It’s that time of year again! My absolute favourite, favourite, favourite time of year. The time of year when we can officially say that the scorching summer heat has departed (yes, even in Dubrovnik—never thought this day would come) as we welcome the celebrations that precede the festive winter holidays.
There are many reasons why I prefer this exact time of year to any other. For one, November 1st and 2nd are my favourite holiday(s). What holidays are they, you ask? Well, you probably know that October 31st is Halloween—the day that many North Americans dress up and go door-to-door in hopes of obtaining some sweet goodness. What you may not know is that the origins of Halloween stemmed from the Western Christian celebration of All Saints/Souls Day; a couple days of the calendar year dedicated to commemorating the dead. As November 1st was declared All Saints Day, and November 2nd was declared All Souls’ Day, the eve before November 1st was declared All Hallows’ Evening in the 16th Century. Later, it became known as simply “Halloween”. It is for this reason that you can observe numerous variations of festivities throughout the world, all of which revolve around the concept of paying tribute to those who have passed.
That being said, Dia de los Muertos is huge in Mexico and I will have a little post of something traditional in honour of it during November 1st/2nd. As for right now, let’s stick to my part of the world at the moment, Croatia.
Most of Europe celebrates this week in a similar way. While some countries have adopted the tradition of trick-or-treating as a way to make it more exciting for the youth, the objective of this week first and foremost remains to spend time with family and visit the graves of late loved ones. It’s customary to attend mass in the morning, then spend the whole rest of the day sitting around a table drinking hot coffee and eating krofne (doughnuts). They are to this time of year what candy is to Halloween: absolutely necessary.
So, here is my little recipe for Slavonske krofne, or doughnuts a-la-Slavonian region of Croatia. Needless to say, they differ from their Krispy Kreme equivalents greatly (and thankfully so)!

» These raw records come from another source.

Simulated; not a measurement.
{"formula": "CdZn4S5", "space_group": "P3m1", "property": "lattice thermal conductivity", "of": {"temperature_K": 600}, "method": {"name": "the phonons' Boltzmann equation with three-phonon, four-phonon and isotope scattering, and wave-like tunnelling between branches, on forces from r²SCAN", "program": "The DFT code, phono3py 4.13 and FourPhonon 1.3, with our own scripts for the force constants", "known_error": "In our tests near 300 K, some in PBEsol, crystals that were too anharmonic for this method or had imaginary modes came out at 0.3 to 4 times the measured value."}, "notes": ["Cd and Zn are ordered here on sites with like surroundings, over which a real sample may mix them at random. The conductivity is the ordered model's. Scattering by disorder is left out, so the disordered alloy's may be several times lower, above all where it mixes unlike masses.", "An element's sites are numbered in the order in which the structure lists them.", "Wavevectors q are in the reciprocal axes of the conventional cell.", "The remaining notes are on the crystal's structure and ground state.", "The gap in r²SCAN is typically 20 to 30% too narrow, by our tests."], "caution": "Some of these results are doubtful; see the notes after them.", "structure": {"cell": {"a": 3.864, "c": 31.972}, "sites": [["Cd", "1a", 0, 0, 0], ["Cd", "1a", 0, 0, 0.2094], ["Zn", "1a", 0, 0, 0.4092], ["Zn", "1a", 0, 0, 0.6029], ["Zn", "1a", 0, 0, 0.7966], ["Zn", "1b", "1/3", "2/3", 0.1027], ["Zn", "1b", "1/3", "2/3", 0.3123], ["Zn", "1b", "1/3", "2/3", 0.506], ["Zn", "1b", "1/3", "2/3", 0.6998], ["Zn", "1b", "1/3", "2/3", 0.8932], ["S", "1a", 0, 0, 0.0791], ["S", "1a", 0, 0, 0.2885], ["S", "1a", 0, 0, 0.4822], ["S", "1a", 0, 0, 0.676], ["S", "1a", 0, 0, 0.8697], ["S", "1b", "1/3", "2/3", 0.1754], ["S", "1b", "1/3", "2/3", 0.3854], ["S", "1b", "1/3", "2/3", 0.5791], ["S", "1b", "1/3", "2/3", 0.7728], ["S", "1b", "1/3", "2/3", 0.9659]], "relaxed_in": "r²SCAN", "starting_structure": "a calculated one from the Materials Project"}, "values": {"conductivity_W_per_m_K": null}, "ground_state": {"method": "r²SCAN", "program": "dft", "energy_above_hull_meV_per_atom": 23, "magnetic_order": "none"}, "notes_on_the_results": {"notes": ["The conductivity isn't settled, since in displacements as large as thermal motion's at 600 K the cubic forces are 30.2% of the harmonic ones, and we trust force constants of the lattice at rest only up to 30%. Its phonons' widths are on average 4.3% of their frequencies. The fitted force constants give no imaginary phonon.", "The solution itself came to 4.75 W/(m K), as a mean over directions. That and the figures below may be far off, and count as no values. In our tests, crystals that were too anharmonic mostly came out at 0.4 to 0.9 times their measured conductivities, but CuI at 4 times. The force constants were fitted to the forces in 70 randomly displaced supercells, with Born charges found by perturbation theory with r²SCAN.", "By direction, the solution came to 5.44 W/(m K) in the plane of a and b, and 3.37 along c.", "The heat capacity is 1.96 MJ/(m³ K). In displacements as large as classical thermal motion's, the cubic forces are 30% of the harmonic ones. The strongest bonds set that figure, which says little of a loosely held atom. Over all the modes, most of which carry little heat, the phonons' widths are on average 4.3% of their frequencies. Four-phonon collisions make 31% of the scattering of those that carry the heat.", "Half of the heat is carried by phonons below 48 cm⁻¹, and nine tenths below 105, in a spectrum that reaches 347 and whose widest gap runs from 194 to 257. Half is carried by free paths of over 58 nm, in modes that hold 0.79% of the heat capacity. Half is carried by phonons that are faster than 2.3 km/s, and half by those that live longer than 25 ps. These medians follow whichever modes still carry the heat, so more scattering can raise them.", "By frequency, in steps of 20 cm⁻¹ from zero, the shares of the heat are 6, 31, 27, 17, 8, 4 and 3%, with 4% above 140. By branch, counted from the lowest at each wavevector, the first 6 carry 8, 16, 5, 8, 8 and 5%, and the other 54 together 51%.", "These are the 8 modes with the largest shares of the heat on this mesh of 363 wavevectors, each with its number of equivalent wavevectors, its frequency, speed and lifetime, and their joint share: branch 8 at q = (1/11, 0, 0), ×6, 47 cm⁻¹, 4.2 km/s, 31 ps, 4.9%; branch 2 at q = (1/11, 0, 0), ×6, 22 cm⁻¹, 2.4 km/s, 91 ps, 4.4%; branch 2 at q = (1/11, 0, 1/3), ×6, 24 cm⁻¹, 2.4 km/s, 88 ps, 3.9%; branch 5 at q = (0, 0, 1/3), ×2, 20 cm⁻¹, 5.7 km/s, 140 ps, 3.7%; branch 2 at q = (0, 1/11, 1/3), ×6, 24 cm⁻¹, 2.4 km/s, 72 ps, 3.1%; branch 9 at q = (1/11, 0, 1/3), ×6, 51 cm⁻¹, 3.4 km/s, 27 ps, 2.3%; branch 4 at q = (0, 1/11, 1/3), ×6, 31 cm⁻¹, 2.8 km/s, 58 ps, 1.9%; branch 2 at q = (0, 0, 1/3), ×2, 8 cm⁻¹, 2.3 km/s, 440 ps, 1.9%. The modes nearest Γ also stand for the longer waves that the mesh misses, so their shares, and those of the lowest frequencies, depend on the mesh. The four-phonon rates are sampled at random, so the lifetime and share of a mode that is scattered mostly that way can be far off.", "It would be 55% higher without four-phonon scattering, 2% higher with one isotope of each element, and 1% lower by relaxation times, which treat every collision as resisting the flow. Tunnelling between modes gives 5% of it, or 0.24 W/(m K), which is left out of the shares of the heat above. Our own correction for the longest sound waves, which phono3py's mesh samples poorly, gives 7% of the conductivity. In grains of 100 nm, whose walls scatter every phonon, it is 2.92 W/(m K), or 61% as much. Of the heat in those grains, tunnelling aside, half is carried below 62 cm⁻¹ and nine tenths below 128, and the lowest three branches carry 19%. With the bulk crystal's tunnelling, the conductivity within such a grain is 3.61 W/(m K) along a, 3.61 along b and 1.54 along c. Tunnelling isn't calculated again for the mean values without four-phonon scattering, with one isotope of each element and in grains, but is held at 0.24 W/(m K).", "By the fitted force constants, the lowest optical mode at Γ is 23 cm⁻¹, moving the atoms mostly perpendicular to c, with 46% of its kinetic energy on Zn (11% on Zn6), 28% on S and 26% on Cd (22% on Cd1); and the lowest mode of the waves that double the cell, at A, is 12 cm⁻¹, moving the atoms mostly perpendicular to c, with 60% of its kinetic energy on Zn (11% on Zn7 and 11% on Zn2) and 31% on S. Under 40 cm⁻¹ the fit can be off by tens of cm⁻¹, and can hide a weak instability.", "At 600 K its phonons are strongly damped. Heat then also shifts their frequencies, which is left out, and can change the value by a third or more.", "In its harmonic spectrum, by frozen waves, a mode at Γ or on the zone's boundary is too soft, beside the calculation's noise, to be sure of its frequency or that it's real."]}, "run_times": {"this_property": ["Drawing of randomly displaced supercells: 2 s on 4 vCPUs (AMD EPYC).", "r²SCAN single point, 74 runs: from 14 s (60 atoms, 9 k-points) to 56 s (100 atoms, 12 k-points) on 16 vCPUs (AMD EPYC), summing to 35 min.", "r²SCAN DFPT permittivity and Born charges with their ground state (20 atoms, 49 k-points, further k-points of its own for the field's response): 84 s on 16 vCPUs (AMD EPYC).", "phono3py and FourPhonon, phonon Boltzmann transport with three-phonon scattering and randomly sampled four-phonon processes, after a fit of force constants to given forces (20 atoms, 363 three-phonon q-points): 7.0 min on 16 vCPUs (AMD EPYC).", "Together these used 12 vCPU-hours."]}}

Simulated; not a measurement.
{"formula": "Cs3FeBr5", "space_group": "I4/mcm", "property": "dielectric response", "method": {"name": "r²SCAN+U+rVV10 (U = 2.5 eV on Fe) finite displacements for the vibrations and the Born charges, by forces and Berry phases, and HSE06 perturbation theory for the electronic permittivity, at 0 K, in its magnetic order", "program": "dft", "known_error": "In our tests of this method on magnetic insulators in which HSE06 gave a value, most of them with a U, the electronic permittivity was typically 5% from the measured one (12 crystals, whose mean errors reached 10%), and the static one typically 7% (15, many measured at room temperature, whose mean errors reached 21%)."}, "notes": ["Perturbation theory here doesn't take r²SCAN with spin, so the electronic permittivity is HSE06's, on the same structure.", "The indices and the reflectance, at normal incidence, hold well below the gap and above the vibrations, and the polarisability is by Clausius and Mossotti's relation. A single permittivity is a mean over directions, and the single index and the reflectance follow from the mean electronic permittivity. The principal indices are listed lowest first, and the birefringence is their spread.", "Tensors have x along a and y in the plane of a and b, and a Born tensor is that of the atom at its site's listed position, with a row for each direction of the field. An element's sites are numbered in the structure's order.", "The listed frequencies are harmonic, at Γ and transverse, with each degenerate set given once. Stability away from Γ wasn't calculated.", "The remaining notes are on the crystal's structure and ground state.", "In our tests on five chlorides and bromides, the gap in r²SCAN with a U was up to 1.5 eV too narrow.", "r²SCAN+U+rVV10 can choose the wrong magnetic order, or give one to a crystal that really has none."], "caution": "The crystal's structure or ground state is in some doubt; see the notes after the results.", "values": {"static_permittivity": 6.06, "electronic_permittivity": 2.88, "ionic_permittivity": 3.18, "refractive_index": 1.7, "principal_refractive_indices": [1.684, 1.702, 1.702], "birefringence": 0.019, "reflectance_below_the_gap": 0.067, "electronic_polarisability_Å3_per_formula_unit": 31.5, "static_permittivity_tensor": [[5.94, 0, 0], [0, 5.94, 0], [0, 0, 6.3]], "electronic_permittivity_tensor": [[2.9, 0, 0], [0, 2.9, 0], [0, 0, 2.84]], "born_charges_e": [{"site": "Cs1", "mean": 1.31, "tensor": [[1.33, 0, 0], [0, 1.33, 0], [0, 0, 1.28]]}, {"site": "Cs2", "mean": 1.27, "tensor": [[1.28, 0.02, 0], [0.02, 1.28, 0], [0, 0, 1.25]]}, {"site": "Fe", "mean": 1.96, "tensor": [[2.03, 0, 0], [0, 2.03, 0], [0, 0, 1.81]]}, {"site": "Br1", "mean": -1.28, "tensor": [[-1.33, 0.11, 0], [-0.11, -1.33, 0], [0, 0, -1.19]]}, {"site": "Br2", "mean": -1.13, "tensor": [[-1.15, -0.27, -0.27], [-0.27, -1.15, -0.27], [-0.25, -0.25, -1.1]]}], "infrared_active_frequencies_cm-1": [33, 43, 45, 48, 53, 67, 74, 77, 89, 91, 93, 224, 248], "permittivity_that_each_adds": [0.05, 0.17, 0.3, 0.46, 0.0, 1.07, 0.45, 0.03, 0.02, 0.0, 0.34, 0.22, 0.08], "other_optical_frequencies_cm-1": [23, 40, 41, 42, 42, 43, 45, 47, 50, 58, 63, 63, 66, 67, 73, 75, 84, 84, 84, 96, 175, 176, 227, 248], "highest_polar_longitudinal_frequency_cm-1": 259}, "structure": {"cell": {"a": 9.426, "c": 15.437}, "sites": [["Cs", "4a", 0, 0, 0.25], ["Cs", "8h", 0.157, 0.657, 0], ["Fe", "4b", 0, 0.5, 0.25], ["Br", "4c", 0, 0, 0], ["Br", "16l", 0.1467, 0.6467, 0.3457]], "relaxed_in": "r²SCAN+U+rVV10 (U = 2.5 eV on Fe)", "starting_structure": "a calculated one from the Materials Project"}, "ground_state": {"method": "r²SCAN+U+rVV10", "program": "dft", "energy_above_hull_meV_per_atom": 10, "magnetic_order": "ferromagnetic", "kind_of_order_is_decided_in_this_method": false}, "notes_on_the_results": {"notes": ["Of the 3.18 that the ions add to the mean permittivity, 1.07 comes from the vibration at 67 cm⁻¹ (kinetic energy 53% Br and 47% Cs), 0.46 from that at 48 cm⁻¹ (93% Br) and 0.45 from that at 74 cm⁻¹ (51% Br and 49% Cs). The lowest vibration that adds 0.1 or more is at 43 cm⁻¹ (85% Cs and 12% Br), and adds 0.17. The polar vibrations' mean frequency, weighted by what each adds and taken over inverse squares, is 62 cm⁻¹.", "The lowest optical vibration's kinetic energy is 50% Br, 36% Cs and 14% Fe, and the highest one's 67% Fe and 32% Br.", "The structure's symmetry forbids piezoelectricity.", "For comparison, the crystal was relaxed again and calculated wholly in PBEsol, with a U of 3.5 eV on Fe, without dispersion forces. Its volume there is 0.3% larger. Its gap on the k-mesh is then 2.52 eV. That gives a mean electronic permittivity of 3.09 and a static one of 8.05, with the lowest vibration at 21 cm⁻¹. That relaxation, and any run in PBEsol with phonons or Berry phases, count in this record's times, but not in its values.", "The remaining notes are on the crystal's structure and ground state.", "The magnetic order is undecided, since the lowest states are too close to rank with confidence.", "The gap depends on the order: in r²SCAN+U+rVV10 and on the same k-points, another state, with opposed spins and no net moment, has a gap that is 0.08 eV wider."]}, "run_times": {"this_property": ["r²SCAN+U+rVV10 finite-difference Γ-point phonons with their ground state (18 atoms, 3×3×3 k-mesh, spin-polarised): 4.1 min on 16 vCPUs (AMD EPYC).", "r²SCAN+U+rVV10 single point with Berry-phase polarisation (18 atoms, 3×3×3 k-mesh, spin-polarised): 23 s on 4 vCPUs (AMD EPYC).", "r²SCAN+U+rVV10 single point with Berry-phase polarisation, 13 runs (18 atoms, 3×3×3 k-mesh, spin-polarised): 16 to 36 s each on 16 vCPUs (AMD EPYC), summing to 5.0 min.", "HSE06 single point (18 atoms, 2×2×2 k-mesh, spin-polarised): 3.5 min on 16 vCPUs (AMD EPYC).", "HSE06 DFPT permittivity and Born charges with their ground state (18 atoms, 2×2×2 k-mesh, further k-points of its own for the field's response, spin-polarised): 4.4 min on 32 vCPUs (AMD EPYC).", "PBEsol+U single point, 4 runs (18 atoms, spin-polarised): from 10 s (2×2×2 k-mesh, light settings) to 17 s (16 k-points) on 4 vCPUs (AMD EPYC), summing to 52 s.", "PBEsol+U search for the lowest filling of the orbitals, 2 runs (18 atoms, 9 k-points, spin-polarised, light settings): 11 s to 3.0 min each on 4 vCPUs (AMD EPYC).", "PBEsol+U relaxation (18 atoms, 16 k-points, spin-polarised, 5 steps): 29 s on 4 vCPUs (AMD EPYC).", "PBEsol+U relaxation (18 atoms, 75 k-points, spin-polarised, 2 steps): 15 s on 16 vCPUs (AMD EPYC).", "PBEsol+U single point with band energies, 2 runs (18 atoms, 75 k-points, spin-polarised): 16 s (bands at 16 k-points) and 20 s (bands at 32 k-points) on 16 vCPUs (AMD EPYC).", "PBEsol+U DFPT Γ-point phonons, permittivity and Born charges with their ground state (18 atoms, 3×3×3 k-mesh, further k-points of its own for the field's response, spin-polarised): 3.0 min on 16 vCPUs (AMD EPYC).", "Together these used 7.1 vCPU-hours."]}}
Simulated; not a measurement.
{"formula": "Ba2AsF7", "space_group": "C2/c", "property": "relaxed structure and formation energy", "method": {"name": "r²SCAN", "program": "dft", "known_error": "On oxides and halides in our tests, it missed measured formation enthalpies by 0.07 eV per atom and volumes by 1% on average. Its competing phases and elements may have used one too. Put on one zero, their energies agreed within 0.13 meV per atom in nine of ten, but about one magnetic run in fifty ended in another state."}, "notes": ["A learned potential took the relaxation's first steps, and DFT finished it. No distortion of lower symmetry was looked for, except any that an order of spins or orbitals brings, so the crystal may be unstable against one.", "The hull is built from a list of measured and predicted phases of these elements, in the same method. Most of those were relaxed by a learned potential and then loosely by DFT, which in a few left the potential's cell as it was.", "A label such as F1 counts that element's sites, in the structure's order.", "The formation energy is relative to bcc Ba, black As (not its usual form) and F₂ molecules.", "Our list of phases has no other structure of this formula, so none was compared.", "The gap of a halide in r²SCAN is typically 25 to 35% too narrow, by our tests."], "structure": {"cell": {"a": 13.875, "b": 7.133, "c": 8.829, "beta": 129.64}, "sites": [["Ba", "8f", 0.1944, 0.0449, 0.1006], ["As", "4e", 0, 0.3895, 0.25], ["F", "4e", 0, 0.1363, 0.25], ["F", "8f", 0.0886, 0.344, 0.1452], ["F", "8f", 0.1661, 0.3507, 0.5078], ["F", "8f", 0.1542, 0.1754, 0.7921]], "relaxed_in": "r²SCAN", "before_relaxation": {"source": "a calculated one from the Alexandria database", "space_group": "C2/c", "cell": {"a": 14.281, "b": 7.304, "c": 8.954, "beta": 128.63}, "sites": [["Ba", "8f", 0.2012, 0.0425, 0.1074], ["As", "4e", 0, 0.3729, 0.25], ["F", "4e", 0, 0.1213, 0.25], ["F", "8f", 0.0897, 0.3344, 0.1465], ["F", "8f", 0.1617, 0.3433, 0.5047], ["F", "8f", 0.1635, 0.1708, 0.8024]]}}, "values": {"formation_energy_eV_per_atom": -3.371, "energy_above_hull_meV_per_atom": 50, "cohesive_energy_eV_per_atom": 4.68, "band_gap_eV": 5.99, "gap_is_direct": false, "least_direct_gap_eV": 6.03, "density_g_per_cm3": 4.76, "volume_Å3_per_atom": 16.82, "magnetic_order": "none", "dimensions_of_bonding": 3, "is_polar": false, "nearest_neighbours_Å": {"As–F": 1.81, "Ba–F": 2.58}, "neighbours": {"Ba": "9 F at 2.58 to 2.99 Å", "As": "5 F (1 at 1.81, 2 at 1.97 and 2 at 1.98 Å)", "F1": "1 As at 1.81 Å and 2 Ba at 2.81 Å", "F2": "1 As at 1.98 Å and 2 Ba at 2.75 and 2.76 Å", "F3": "1 As at 1.97 Å and 3 Ba (1 at 2.78, 1 at 2.89 and 1 at 2.99 Å)", "F4": "3 Ba (1 at 2.58, 1 at 2.60 and 1 at 2.62 Å)"}, "lowest_mixture_of_other_formulas": [{"formula": "BaAsF5", "space_group": "P-1", "share_of_atoms": 0.7, "formation_energy_eV_per_atom": -3.094, "structure_is_by_analogy": true}, {"formula": "BaF2", "space_group": "Fm-3m", "share_of_atoms": 0.3, "formation_energy_eV_per_atom": -4.183, "structure_is_from": "the Materials Project"}], "energy_above_that_mixture_meV_per_atom": 50}, "notes_on_the_results": {"notes": ["Through its 9 F, Ba shares faces with 2 Ba, edges with 4 Ba and 2 As, and corners with 1 Ba and 2 As. Through its 5 F, As shares edges with 4 Ba, and corners with 4 Ba.", "No moments survive from a start with parallel spins.", "The band gap is indirect, from Γ to the zone-boundary point k = (0.5, 0.5, 0). The least direct gap lies at a point near k = (0, 0.38, 0). Here k is in the reciprocal axes of the conventional cell."]}, "run_times": {"relaxation_and_ground_state": ["The learned potential PET-MAD, first guess at the structure, which DFT may not use (20 atoms): 15 s on 4 vCPUs (AMD EPYC).", "r²SCAN single point (20 atoms, 36 k-points, spin-polarised): 19 s on 4 vCPUs (AMD EPYC).", "r²SCAN single point (20 atoms, 135 k-points): 7 s on 16 vCPUs (AMD EPYC).", "r²SCAN relaxation (20 atoms, 36 k-points, 8 steps): 11 s on 16 vCPUs (AMD EPYC).", "r²SCAN single point with band energies, 2 runs (20 atoms, 36 k-points): 9 s (bands at 35 k-points) and 13 s (bands at 67 k-points) on 16 vCPUs (AMD EPYC).", "r²SCAN single point with band energies (20 atoms, 36 k-points, bands at 15 k-points): 13 s on 4 vCPUs (AMD EPYC).", "Together these used 14 vCPU-minutes."]}}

Makes approximately 30 krofne.
300 ml milk (about 1 1/4 cup)
1 tsp flour
1 tsp sugar
7 grams dry yeast (1 package / 1 tsp)
500 grams all-purpose flour (4 cups)
2 tsps sugar
zest of 1 lemon
pinch of salt
1 egg, at room temperature
1 egg yolk, at room temperature
1 tbsp melted butter
2 tbsps oil
Icing sugar for topping
Oil for frying (about 1.5 litres)
1 ½ cups apricot jam (or the filling of your choice)
1. (Proof the Yeast)
Warm the milk until it’s just slightly warmer than room temperature. Add 1 tsp flour and 1 tsp sugar to it, and then the dry yeast. Stir it lightly and set it aside in a warm place to proof.
2. Once the yeast mixture is ready, sift together the flour, sugar, lemon zest, and pinch of salt. Add the egg, egg yolk, and yeast mixture, mixing it with a wooden spoon until combined. Once combined, add the oil and melted butter. Lightly knead it into dough until it’s well incorporated and stops sticking to the sides of the dish. (Approximately 7 minutes). Leave the dough in the bowl, cover it with a cloth and place it in a warm setting until it doubles in size (about 1 hour).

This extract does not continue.